As for an historical tradition of crossing these streams, of course there is: St. Tikhon's Liturgy is a cross between what undercover RCCs celebrated in England on Sunday morning (when they were in the Anglican church by law) and in the cellar after the priests on the continent were more familiar with the 1570 missale...and before they were all drawn-and-quartered. :)
Thanks for this, Ben.
I was under the impression that the St Tikhon Liturgy was a combination of re-arranged texts of the Book of Common Prayer with supplements and propers from the Anglican Missal (which was nowhere authorised for Anglican use, and, as far as I know, was rarely used as the preference was for The English Missal), and, as you say, used with Roman ceremonial. This seems a highly odd combination of different traditions to me. As I said, I wouldn't have a problem going to this Liturgy, but I'd perhaps be a little uncomfortable if it were adopted as the norm at my parish.

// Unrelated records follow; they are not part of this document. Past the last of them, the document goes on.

## Mo4SSe7 (space group Cm), sheet, 1 layer
rev-vdW-DF2 results
electron effective mass m*: 0.62 m₀

## Cd2Mg3ZnO6 (space group No. 1)
r²SCAN results
electron effective mass m*: 0.28 m₀

## In2GaAlO6 (space group No. 146)
PBEsol+D3(BJ) results
electron effective mass m*: 0.21 m₀

## Bi4SeS4Te (space group No. 8)
revTPSS results
electron effective mass m*: 0.19 m₀

## ZnI2O6 (space group No. 143)
PBEsol+D3 results
electron effective mass m*: 0.78 m₀

## MgCdZn8Se10 (space group No. 6)
LDA results
electron effective mass m*: 0.09 m₀

## Ca3AsPO8 (space group No. 160)
GGA-PBE results
electron effective mass m*: 0.50 m₀

## Sc2AlInN4 (space group Pmm2)
GGA-PBE results
electron effective mass m*: 0.58 m₀

## YIn2Ga9N12 (space group P1)
r²SCAN results
electron effective mass m*: 0.16 m₀

## ordered Sn0.5Si0.5O2 (space group No. 5)
RPBE+D3 results
electron effective mass m*: 0.65 m₀

## ordered GaSe0.25S0.75 (space group No. 8), freestanding sheet, 2 layers
PBEsol+D3(BJ) results
electron effective mass m*: 0.19 m₀

## 3R-molybdenum(IV) sulfide (space group No. 160), freestanding sheet, 2 layers
LDA results
remark: doubtful
electron effective mass m*: 0.76 m₀

## ordered PtSe0.25S1.75 (space group No. 156)
r²SCAN+D3(BJ) results
electron effective mass m*: 0.29 m₀

## BaCaMoWO8 (space group No. 82)
r²SCAN results
electron effective mass m*: 2.57 m₀

## gold monoiodide (AuI) (space group No. 138), freestanding sheet, 3 layers
PBE+D3(BJ) results
electron effective mass m*: 0.65 m₀

## ordered Na0.5Li1.5S3 (space group No. 8)
GGA-PBE results
remark: doubtful
electron effective mass m*: 0.38 m₀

Calculated properties

Ga2Al2NP3 (P1), neutral Ga vacancy (next to 4 P), 32-atom cell, from the pure elements / hybrid DFT (HSE06) (remark: doubtful: it includes the strain energy of another functional's geometry) / formation energy E_f: 4.7 eV
Mg2Sc2Au2AgZn (P-4m2), neutral Au vacancy (site 2 of 2), 32-atom cell, from the pure elements / DFT (r2SCAN) / formation energy E_f: 2.3 eV
Y2PdGa7 (P4mm), neutral Ga vacancy (site 1 of 5), 30-atom simulation cell, with respect to the elemental phases / DFT (r2SCAN) / formation energy E_f: 1.0 eV
ZrNbCAs (P-3m1), neutral As-on-C antisite (next to 6 Zr), 32-atom simulation cell, with respect to the elemental phases / r²SCAN+D3(BJ)-ATM / formation energy E_f: 1.7 eV
SnGe3S2Se2 (R3m), neutral Sn-on-Ge antisite (site 2 of 3), 32-atom simulation cell, with respect to the elemental phases / PET-MAD-S 1.6 (machine-learned potential) (remark: doubtful: it relaxed to a cell whose proportions differ from the given one's by over 8%) / formation energy E_f: -0.4 eV
IrPd3In4 (P4/mmm), neutral Pd-on-In antisite (next to 6 In, 4 Ir and 4 Pd), 32-atom cell, from the pure elements / hybrid DFT (HSE06) (remark: doubtful: it includes the strain energy of another functional's geometry) / formation energy E_f: 0.6 eV
In3Ga3P2As4 (P3m1), neutral Ga vacancy (site 2 of 3), 48-atom simulation cell, with respect to the elemental phases / DFT (PBEsol) (remark: doubtful) / formation energy E_f: 2.9 eV
K2LiAlH6 (Fm-3m), neutral K vacancy, 40-atom cell, from the pure elements / rSCAN (remark: doubtful: it includes the strain energy of another functional's geometry) / formation energy E_f: 3.5 eV
ScNi2Zn (P4/mmm), neutral Sc vacancy, 32-atom simulation cell, with respect to the elemental phases / DFT-LDA (remark: doubtful: it includes the strain energy of another functional's geometry) / formation energy E_f: 3.8 eV
Sr2Ag4ZnAl3 (P-4m2), neutral Sr vacancy, 40-atom simulation cell, with respect to the elemental phases / DFT (r2SCAN) / formation energy E_f: 3.2 eV
BaNi4Ga6 (P-6m2), neutral H in an interstitial position, 33-atom simulation cell, with respect to the elemental phases / MACE-MPA-0 (machine-learned potential) (remark: doubtful: a label or description may not fit the structure that was computed) / formation energy E_f: -0.1 eV
IrIn2O6 (Pnnm), neutral F in an interstitial position, 36-atom simulation cell, with respect to the elemental phases / hybrid DFT (HSE06) (remark: doubtful: it includes the strain energy of another functional's geometry) / formation energy E_f: -0.9 eV
MgSc2SnN4 (Pmm2), neutral Sn vacancy, 32-atom cell, from the pure elements / MACE-MPA-0 (machine-learned potential) / formation energy E_f: 4.7 eV
Ga6AlP5As2 (Cm), neutral As vacancy (site 2 of 2), 42-atom simulation cell, with respect to the elemental phases / DFT (r2SCAN) / formation energy E_f: 3.8 eV
Cr4BiSe8 (R-3m), neutral B interstitial, 26-atom cell, from the pure elements / DFT (r2SCAN) / formation energy E_f: 1.6 eV
Zr3Ir2RhAl3 (P31m), neutral C in an interstitial position, 27-atom simulation cell, with respect to the elemental phases / DFT-LDA (remark: doubtful: it includes the strain energy of another functional's geometry) / formation energy E_f: 0.8 eV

Computed values

compound, symmetry, case, method, calculated widest gap in the density of states around EF [eV], calculated E_LUMO − E_HOMO [eV], experiment
GeSi4, Cm, "Al substituting for Si (site 1 of 8), 1 in 24", DFT (PBEsol), 0.352, 0.000, "Si0.8Ge0.2 (alloy, amorphous): optical gap = 1.62 eV (film, hydrogenated (a-Si1-xGex:H), glow discharge)"
GaAl₄As₃Sb₂, Cm, "neutral arsenic antisite on the aluminum site (site 2 of 4), 30-atom simulation cell", HSE06@PBE, 1.006, 1.006, -
La₄Y₂O₉, P3m1, "hafnium substitutional on lanthanum (site 3 of 4), substituted fraction x = 1/12", DFT (PBE), 2.919, 0.191, -
Na₃In₂CoO₆, C2/m, -, hybrid DFT (HSE06), 4.039, 4.039, -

At least the English Liturgy, while being largely a rearrangement of BCP texts, is supplemented with Sarum texts and Sarum ceremonial, in keeping with the Sarum roots of the BCP. It seems to me to find itself grounded in more of a solid and complete liturgical and spiritual tradition.

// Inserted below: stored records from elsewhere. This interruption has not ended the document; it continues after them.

N2H8SnCl6 (space group Fm-3m) | r2SCAN+rVV10 | average Bader volume of N 15.9 Å3 | average Bader volume of H 3.0 Å3 | average Bader volume of Sn 12.1 Å3 | average Bader volume of Cl 31.0 Å3
IrNi9Ta2 (space group P-1) | r²SCAN | average Bader volume of Ta 12.4 Å3 | average Bader volume of Ni 11.3 Å3 | average Bader volume of Ir 16.7 Å3
PdNiV (space group Imm2) | r²SCAN | average Bader volume of V 9.8 Å3 | average Bader volume of Ni 12.3 Å3 | average Bader volume of Pd 16.2 Å3
Cs3KCr2Br9 (space group P-3m1) | r2SCAN+U+rVV10 | average Bader volume of Cs 39.0 Å3 | average Bader volume of K 18.9 Å3 | average Bader volume of Cr 11.3 Å3 | average Bader volume of Br 37.2 Å3
Ni9TaSb2 (space group P4/mmm) | r²SCAN | average Bader volume of Ta 12.4 Å3 | average Bader volume of Ni 11.5 Å3 | average Bader volume of Sb 16.6 Å3
GaCuRuMg (space group F-43m) | r²SCAN | average Bader volume of Mg 5.0 Å3 | average Bader volume of Ru 21.4 Å3 | average Bader volume of Cu 14.8 Å3 | average Bader volume of Ga 13.9 Å3
Br3AsF6 (space group P-1) | r2SCAN+rVV10 | average Bader volume of As 5.0 Å3 | average Bader volume of Br 29.8 Å3 | average Bader volume of F 14.7 Å3
IrLiRb2F6 (space group Fm-3m) | r²SCAN | average Bader volume of Rb 21.7 Å3 | average Bader volume of Li 3.2 Å3 | average Bader volume of Ir 13.3 Å3 | average Bader volume of F 13.4 Å3
CaMg2Cu3 (space group P63/mmc) | r²SCAN | average Bader volume of Ca 13.8 Å3 | average Bader volume of Mg 7.4 Å3 | average Bader volume of Cu 26.4 Å3
GaCl2F (space group Pnna) | r2SCAN+rVV10 | average Bader volume of Ga 10.4 Å3 | average Bader volume of Cl 33.9 Å3 | average Bader volume of F 14.9 Å3
BiLaSe (space group P4/nmm) | r2SCAN+rVV10 | average Bader volume of La 22.6 Å3 | average Bader volume of Bi 32.4 Å3 | average Bader volume of Se 32.9 Å3
Sn2MgY (space group I-42m) | r²SCAN | average Bader volume of Y 17.5 Å3 | average Bader volume of Mg 8.0 Å3 | average Bader volume of Sn 37.3 Å3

First-principles data

Within LDA, the (11-20) surface of Ge2SiC (R3m) (8.8 Å film) is found to have an average distance from each atom to its closest neighbor of 2.001 Å, a geometric slab thickness excluding atomic radii of 8.346 Å and a shortest interatomic distance of 1.781 Å.
Within PBEsol, As at the N position (next to 1 Al and 3 Ga) in GaAlN$_2$ (Pmn2$_1$) (site fraction 1/16) is found to have a lattice parameter along the a axis of 3.193 Å, a b lattice parameter of 5.539 Å, a c of 5.178 Å, a mean dopant–neighbour distance over the 4 closest atoms of 2.271 Å and a relative change in volume per atom of 4.931 %.
NiAs-type nickel bismuthide(11$\bar{2}$0) surface (thickness t = 6.2 Å) was studied in PBEsol, where its specific surface energy equals 1.01 J/m².
Within PBEsol, Ti$_4$CN(100) surface (I$\bar{4}$m2) (thickness t = 6.2 Å) is found to have a work function Φ of 3.56 eV.
Within PBE, a neutral Zr-on-Hf antisite defect in Hf$_2$ZrC$_3$ (P$\bar{3}$m1) (supercell of 24 atoms) is found to have an electronic density of states near the Fermi level (within about 0.4 eV) of 0.144 states/eV per atom.
HfMoO$_5$ (Cm) was studied in r2SCAN, where its lattice parameter along the a axis equals 13.12 Å, its b lattice parameter equals 3.832 Å, its c equals 3.946 Å, its ρ equals 5.932 g/cm3, its average distance from each atom to its closest neighbor equals 1.874 Å and its conventional unit cell angle β equals 90.47 deg.
Na$_2$Be$_2$O$_3$(001) surface (P2$_1$/c) (thickness t = 7.4 Å) was studied in MACE-MPA-0+D3(BJ) (machine-learned potential), where its specific surface energy equals 1.07 J/m².
Within PBE, ScGaN$_2$(11$\bar{2}$0) surface (P3m1) (thickness t = 5.1 Å) is found to have an electron affinity χ of 2.93 eV.
Within PBEsol, RuNiSi$_4$(101) surface (P4/mmm) (thickness t = 12.7 Å) is found to have a specific surface energy of 1.18 J/m².
Within PBE, Hf$_3$Si$_3$N$_8$ (Imm2) is found to have a calculated bandgap energy of 1.47 eV.
Within PW91, galena (lead(II) sulfide) (remark: doubtful: it includes the strain energy of another functional's geometry) is found to have a ΔE$_f$ of -0.57 eV atom⁻¹. When PbS (Fm-3m) is measured, the formation enthalpy is -100.4 kJ/mol (298 K).
Within PBE+D3(BJ), a sheet of antimony sulfide (Pnma) (2-layer) is found to have a cleaving energy of 0.58 J/m².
Simulation summary

| crystal | case | functional | remark | thermochemical onset at 0 K [eV] |
|---|---|---|---|---|
| gas-phase ion-pair formation e⁻ + RhCp(CO)(py) → RhCp(py)⁻ (rearranged) + CO⁺ + e⁻ | py: pyridine | B2GP-PLYP-D3(BJ)//ωB97X-D3(BJ) | not checked against measurements | 15.11 |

Computed values

With r²SCAN+D3(BJ), we obtain for Hf3VS4Se4 (P-3m1) a ρ of 6.322 g cm⁻³, a mean nearest-neighbor separation of 2.560 Å, a unit cell dimension a of 3.610 Å, a lattice parameter c of 23.98 Å and a mean V-site bond distance (CN = 6) of 2.540 Å.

KBa<sub>2</sub>O(AsO<sub>4</sub>) (space group I4/mcm, tetragonal), (1 1 2) face; r²SCAN; VBM depth below vacuum: 2.47 eV
Sr<sub>3</sub>Ru<sub>5</sub>O<sub>15</sub>(O<sub>2</sub>) (space group P-1, triclinic), (0 0 1) face; r²SCAN; VBM depth below vacuum: 4.81 eV
Li<sub>10</sub>Mg<sub>3</sub>Zn<sub>7</sub>N<sub>10</sub> (space group P-4m2, tetragonal), (1 0 0) face; r²SCAN; VBM depth below vacuum: 3.64 eV
Ruddlesden-Popper Ba2SnO4 (space group I4/mmm), (001) surface; r²SCAN; VBM depth below vacuum: 3.84 eV
RbGaSe2 (space group I4/mcm), (110) surface; r²SCAN; VBM depth below vacuum: 3.31 eV
ThPaSe<sub>4</sub> (space group P2/m, monoclinic), (0 0 1) face; r2SCAN+D4; VBM depth below vacuum: 5.06 eV
Cu<sub>3</sub>TaSe<sub>2</sub>S<sub>2</sub> (space group Pmn2<sub>1</sub>, orthorhombic), (0 1 0) face; r²SCAN; VBM depth below vacuum: 5.33 eV
LaOI (lanthanum oxyiodide) (space group P4/nmm, tetragonal), (0 0 1) face; r²SCAN; VBM depth below vacuum: 6.84 eV
Al<sub>4</sub>Mo<sub>2</sub>O<sub>9</sub> (space group P-3c1, trigonal), (01-12) face; r2SCAN+U; VBM depth below vacuum: 5.38 eV
CaY3ZnInSe8 (space group Pmn21), (010) surface; r2SCAN+rVV10; VBM depth below vacuum: 6.05 eV
Sm<sub>2</sub>O<sub>3</sub> (samarium oxide) (space group Ia-3, cubic), (1 1 1) face; r²SCAN (remark: 4f levels left out); VBM depth below vacuum: 5.46 eV
LaTaON<sub>2</sub> (lanthanum tantalum oxynitride) (space group Pna2<sub>1</sub>, orthorhombic), (0 1 0) face; r²SCAN; VBM depth below vacuum: 4.95 eV
LiGaSe<sub>2</sub> (lithium gallium selenide) (space group Pmc2<sub>1</sub>, orthorhombic), (0 1 0) face; r2SCAN+rVV10; VBM depth below vacuum: 5.50 eV
InGa2AlO6 (space group C2/m), (100) surface; GGA-PBEsol; VBM depth below vacuum: 6.72 eV
Ca2CuCl5 (space group P-1), (001) surface; r2SCAN+rVV10; VBM depth below vacuum: 5.99 eV
Be3WN4 (space group Pmn21), (010) surface; r²SCAN; VBM depth below vacuum: 6.26 eV
Ba<sub>2</sub>CuGaS<sub>4</sub> (space group I-4, tetragonal), (1 0 0) face; r²SCAN; VBM depth below vacuum: 4.60 eV
ScTe3 (space group P-3m1), (0001) surface; r2SCAN+D4; VBM depth below vacuum: 5.69 eV
CaFeO2 (space group R-3m), (10-14) surface; r²SCAN; VBM depth below vacuum: 2.21 eV
GeSeS (space group P-1, triclinic), (1 0 0) face; r2SCAN+D4; VBM depth below vacuum: 6.25 eV
BaSrGeSi<sub>3</sub> (space group Pnma, orthorhombic), (0 0 1) face; r²SCAN; VBM depth below vacuum: 3.33 eV
Ca2Ag2Bi2Ge2(OH)2Se7 (space group P21/m), (001) surface; r2SCAN+rVV10; VBM depth below vacuum: 1.42 eV
CuBe4AlO6 (space group R-3m), (01-12) surface; r2SCAN+U; VBM depth below vacuum: 5.02 eV
CuCo<sub>2</sub>O<sub>3</sub>(OH) (space group P2<sub>1</sub>/m, monoclinic), (0 0 1) face, NM calculation; r2SCAN+U; VBM depth below vacuum: 4.57 eV
zinc-blende germanium carbide, (2 1 0) face; r²SCAN; VBM depth below vacuum: 5.00 eV
Ca2Zr3O8 (space group P-1), (201) surface; r²SCAN; VBM depth below vacuum: 6.12 eV
NaLiSc<sub>2</sub>Te<sub>4</sub> (space group P-3m1, trigonal), (0001) face; r2SCAN+rVV10; VBM depth below vacuum: 3.42 eV
Be<sub>2</sub>OS (space group I-42d, tetragonal), (1 0 2) face; r²SCAN; VBM depth below vacuum: 6.43 eV
LiMgB15C3N12 (space group P-3), (0001) surface; r²SCAN; VBM depth below vacuum: 2.35 eV
Cu2V2O7 (space group P-1), (1-10) surface; r2SCAN+U; VBM depth below vacuum: 7.69 eV
gamma′-vanadium pentoxide, (1 0 0) face; r²SCAN; VBM depth below vacuum: 8.39 eV
Ba<sub>2</sub>Si<sub>3</sub>O<sub>8</sub> (dibarium trisilicate) (space group P2<sub>1</sub>/c, monoclinic), (0 0 1) face; r²SCAN; VBM depth below vacuum: 4.74 eV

Simulation summary

We ran DFT-PBEsol on a sheet of Pb4S3O (remark: doubtful: the cell and its end members may not have kept one structure) and found that its energy of mixing from PbO and PbS as such sheets is 105.5 meV/atom.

DFT results

With r2SCAN, we obtain for the radium barium uranium oxide Ra2BaUO6 (P2_1/c) a theoretical VBM–CBM gap of 2.39 eV.
With r²SCAN+rVV10, we obtain for double perovskite barium nickel tungstate a V/N of 13.0 Å³ per atom. Experiment gives it a volume of 13.11 Å³/atom (diffraction).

Have I misunderstood where these rites have come from?
It is a misunderstanding that the pre-Schism Anglo-Roman rites are not available or are dead or required "archeology". It has been available but required 'restoration" to its original Orthodoxy (eg, removal of filioque). see St Gregory's Press who has published many volumes of the Monastic Psalter http://holynameabbey.org/PressHome.htm For further comments on the WR see White Stone Journal http://orthodoxwest.info/blog
Oddly enough, I'm attracted to Orthodoxy precisely because of its alien-ness. I love the Eastern liturgies, and it would be a shame if Orthodox churches in the British Isles were to start using the Western Rite. It's the distinctive liturgical life of the Orthodox Church which I find so powerful and so attractive.